My thoughts keep returning to Daffy Duck and the line, halfway into the cartoon “Duck Amuck”: “Thea picture, eh? I alwayth wanted to do a thea epic,” (I did supply a YouTube link, but it died). So, yes, when I looked on the web for orrriginal labskaus recipes, fantasies of twenty hungry sailors, of a stiff breeze and of shrieks of greedy gulls started forming in my mind. Here’s a list of ingredients with which someone’s father used to cook true navy-style labskaus forty years ago: 5 kilogram (11 lbs) of salted pork, same amont of salted beef. 8 kg (17 1/2 lbs) potatoes, the non-fluffy kind. 2 1/2 kg (5 1/2 lbs) onions. 1 1/4 kg (2 3/4 lbs) butter. Pickled herring and eggs to serve.
The author of this writes that those recipes that add red beets to the mash are Not Authentick; the red color of labskaus comes from the salted meat. I have an issue with red beets: they upset my stomach and give me a headache. One day shortly after a lunch with warm beets, a neighbor’s kid split my head open with a huge enameled green pan that functioned as a toy in his sandbox (I was about five years old). I saw too much red on that day. A good reason to test the sea picture mash. Since there are no twenty hungry sailors here who have been scraping rust or done whatever else sailors do in the cold for a whole morning I scaled the total amount down a bit, as can be seen on the pictures.

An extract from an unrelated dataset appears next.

Estimated by a model fitted to DFT

Within ML-estimated HSE06, an As-for-Hf substitution neighboring a Lu-for-Hf substitution in monoclinic HfO2 [P21/c, no. 14] is found to have a binding energy (As_{Hf}^+ + Lu_{Hf}^- ⇌ (As_{Hf}–Lu_{Hf})^0, energy cost of separating the pair) of 0.45 eV.

Within ML-estimated r2SCAN, S interstitial migration in Al5O12Y3 [Ia-3d, no. 230] (garnet, q = +2) is found to have a migration barrier of 1.23 eV.

C interstitial migration in O3Sc2 [Ia-3, no. 206] (bixbyite, q = +2) was studied in ML-predicted HSE06, where its migration barrier equals 1.81 eV.

Within ML-predicted HSE06, an Ag-for-Hf substitution neighboring a Ba-for-Zr substitution in HfO4Zr [Pc, no. 7] (atomically ordered alloy) is found to have a binding energy (Ag_{Hf}^- + Ba_{Zr}^0 ⇌ (Ag_{Hf}–Ba_{Zr})^-, energy cost of separating the pair) of 1.28 eV.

One pot of meat didn’t make the picture, but you get the idea. The onions are peeled, diced not too finely and cooked in the butter until translucent but not brown (I am omitting the original eight exclamation marks after “brown”).

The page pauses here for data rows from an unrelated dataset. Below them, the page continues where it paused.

Surrogate-model predictions

rutile GeO2 (P42/mnm), first-neighbour pair formed by Al occupying one Ge site and the Si_O substitutional defect / surrogate HSE06 / binding energy (positive if they attract) (Al_Ge(-1) + Si_O(+1) → Al_Ge–Si_O(0)) 0.57 eV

Estimated by a model fitted to DFT

Task: estimate the ML-r2SCAN+rVV10 result for orthorhombic BaPd (111) deposited on cubic LaPd3 (100).
Answer: work of interfacial separation 2.33 J m⁻²

Task: estimate the ML-r2SCAN+rVV10 result for LaB6 (111) (calcium hexaboride type) covered by Al (001) (remark: this method has passed no lab check, and failed one on pairs that react).
Answer: work of separation (WoS) 1.43 J m⁻²

Task: estimate the ML-r2SCAN+rVV10 result for orthorhombic SrNbO3 (101) deposited on monoclinic NdS2 (100) (remark: this method failed a lab check: work of separation).
Answer: work of interfacial separation 1.96 J m⁻²

Q: What does ML-r2SCAN+rVV10 give for Pm-3m ZrRh3(100) on Pnma Bi2S3(100) (remark: this method failed a lab check: work of separation)?
A: The work of interfacial separation is 2.48 J m⁻².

Now the meat and the potatoes are pushed through the largest holes of the meat grinder.
All this gets mixed together in a large bowl. Add some of the cooking water of the meat to get a good not-too-dry consistency. Spice with pepper.
Looks like some of the culinary horrors from Calvin and Hobbes, doesn’t it? Well, the fish and the eggs are still missing. The original recipe calls for Rollmops, sour herring-fillet rolls with a pickle inside. Sweden has no such thing as Rollmops, so we went for pickled fried herrings. These turned out to be not only salty but sweet as well and didn’t have the entirely right character. Nevertheless, here they are:
No egg: Robin doesn’t like them, and I have to honor the photographer, don’t I? Here’s the whole combo:
Now the big surprise. It’s really good! Nothing for every day to be sure, you get a month’s share of onions and butter, but nevertheless, great food for a day like today: after a long rainy winter, it has snowed six inches.